## [ABOUT THIS EXERCISE]
Within the listing that follows, state how many lines include the word "surface"; write only that number.

## [EXCERPTED DATA]
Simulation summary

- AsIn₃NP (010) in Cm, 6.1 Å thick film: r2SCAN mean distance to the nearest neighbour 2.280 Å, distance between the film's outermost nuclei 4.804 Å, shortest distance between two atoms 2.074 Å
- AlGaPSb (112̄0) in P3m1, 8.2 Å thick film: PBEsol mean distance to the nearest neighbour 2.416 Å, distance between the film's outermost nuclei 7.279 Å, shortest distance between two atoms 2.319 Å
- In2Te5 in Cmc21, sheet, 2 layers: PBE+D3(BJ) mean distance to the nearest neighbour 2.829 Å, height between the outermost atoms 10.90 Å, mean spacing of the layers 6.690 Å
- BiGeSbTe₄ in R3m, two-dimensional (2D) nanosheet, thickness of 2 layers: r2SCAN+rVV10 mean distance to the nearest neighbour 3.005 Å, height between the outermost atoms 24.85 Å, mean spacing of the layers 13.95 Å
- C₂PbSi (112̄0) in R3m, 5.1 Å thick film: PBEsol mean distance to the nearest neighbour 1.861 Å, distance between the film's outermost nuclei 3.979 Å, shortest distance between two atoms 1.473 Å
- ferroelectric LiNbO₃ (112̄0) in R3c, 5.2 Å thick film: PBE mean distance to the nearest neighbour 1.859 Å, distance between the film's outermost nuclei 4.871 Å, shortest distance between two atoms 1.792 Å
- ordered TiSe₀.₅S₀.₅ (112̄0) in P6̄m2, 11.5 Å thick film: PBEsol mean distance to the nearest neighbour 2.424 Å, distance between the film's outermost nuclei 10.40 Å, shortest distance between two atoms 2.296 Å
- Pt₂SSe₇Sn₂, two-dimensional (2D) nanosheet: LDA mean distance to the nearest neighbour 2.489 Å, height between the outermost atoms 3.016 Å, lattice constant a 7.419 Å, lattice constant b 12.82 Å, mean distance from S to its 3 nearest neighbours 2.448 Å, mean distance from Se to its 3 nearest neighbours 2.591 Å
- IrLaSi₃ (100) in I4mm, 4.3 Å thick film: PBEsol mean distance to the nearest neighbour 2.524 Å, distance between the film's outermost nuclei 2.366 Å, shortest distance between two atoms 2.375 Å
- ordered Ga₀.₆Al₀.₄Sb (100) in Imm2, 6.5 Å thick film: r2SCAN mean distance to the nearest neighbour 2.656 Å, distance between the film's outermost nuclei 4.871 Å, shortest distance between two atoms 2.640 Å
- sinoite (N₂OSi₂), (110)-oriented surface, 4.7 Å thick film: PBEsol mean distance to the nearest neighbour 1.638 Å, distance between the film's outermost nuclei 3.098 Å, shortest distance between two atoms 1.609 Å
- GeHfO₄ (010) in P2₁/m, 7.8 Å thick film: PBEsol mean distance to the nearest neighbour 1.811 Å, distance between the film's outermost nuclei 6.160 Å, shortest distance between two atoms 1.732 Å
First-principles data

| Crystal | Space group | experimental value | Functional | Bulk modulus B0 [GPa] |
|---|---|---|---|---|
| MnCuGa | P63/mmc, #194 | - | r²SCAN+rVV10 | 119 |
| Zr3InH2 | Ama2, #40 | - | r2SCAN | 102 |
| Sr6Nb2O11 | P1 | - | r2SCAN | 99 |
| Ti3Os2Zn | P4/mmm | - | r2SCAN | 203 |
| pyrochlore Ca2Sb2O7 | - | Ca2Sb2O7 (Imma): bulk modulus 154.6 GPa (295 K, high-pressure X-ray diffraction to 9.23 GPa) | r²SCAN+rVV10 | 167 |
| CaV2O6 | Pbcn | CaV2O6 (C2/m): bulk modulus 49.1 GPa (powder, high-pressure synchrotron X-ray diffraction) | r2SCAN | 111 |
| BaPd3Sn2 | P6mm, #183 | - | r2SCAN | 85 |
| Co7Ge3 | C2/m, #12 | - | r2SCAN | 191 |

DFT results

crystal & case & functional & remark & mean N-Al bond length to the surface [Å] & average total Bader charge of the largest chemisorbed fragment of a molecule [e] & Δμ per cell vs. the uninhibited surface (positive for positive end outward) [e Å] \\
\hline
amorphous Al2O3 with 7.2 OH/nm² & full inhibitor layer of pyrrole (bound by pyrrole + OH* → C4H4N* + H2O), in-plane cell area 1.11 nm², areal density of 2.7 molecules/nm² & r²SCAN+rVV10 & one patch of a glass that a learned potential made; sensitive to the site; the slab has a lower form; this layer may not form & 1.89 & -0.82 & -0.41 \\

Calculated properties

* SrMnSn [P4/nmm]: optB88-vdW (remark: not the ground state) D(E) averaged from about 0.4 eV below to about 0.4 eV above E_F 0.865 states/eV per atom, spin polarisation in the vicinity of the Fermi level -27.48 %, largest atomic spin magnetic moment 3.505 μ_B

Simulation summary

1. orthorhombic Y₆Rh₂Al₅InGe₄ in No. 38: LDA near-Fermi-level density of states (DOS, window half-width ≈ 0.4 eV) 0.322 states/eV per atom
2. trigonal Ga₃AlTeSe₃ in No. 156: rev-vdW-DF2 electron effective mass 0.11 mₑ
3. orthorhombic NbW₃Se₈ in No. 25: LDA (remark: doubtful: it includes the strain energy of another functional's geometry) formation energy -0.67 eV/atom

## [TASK RESPONSE]
2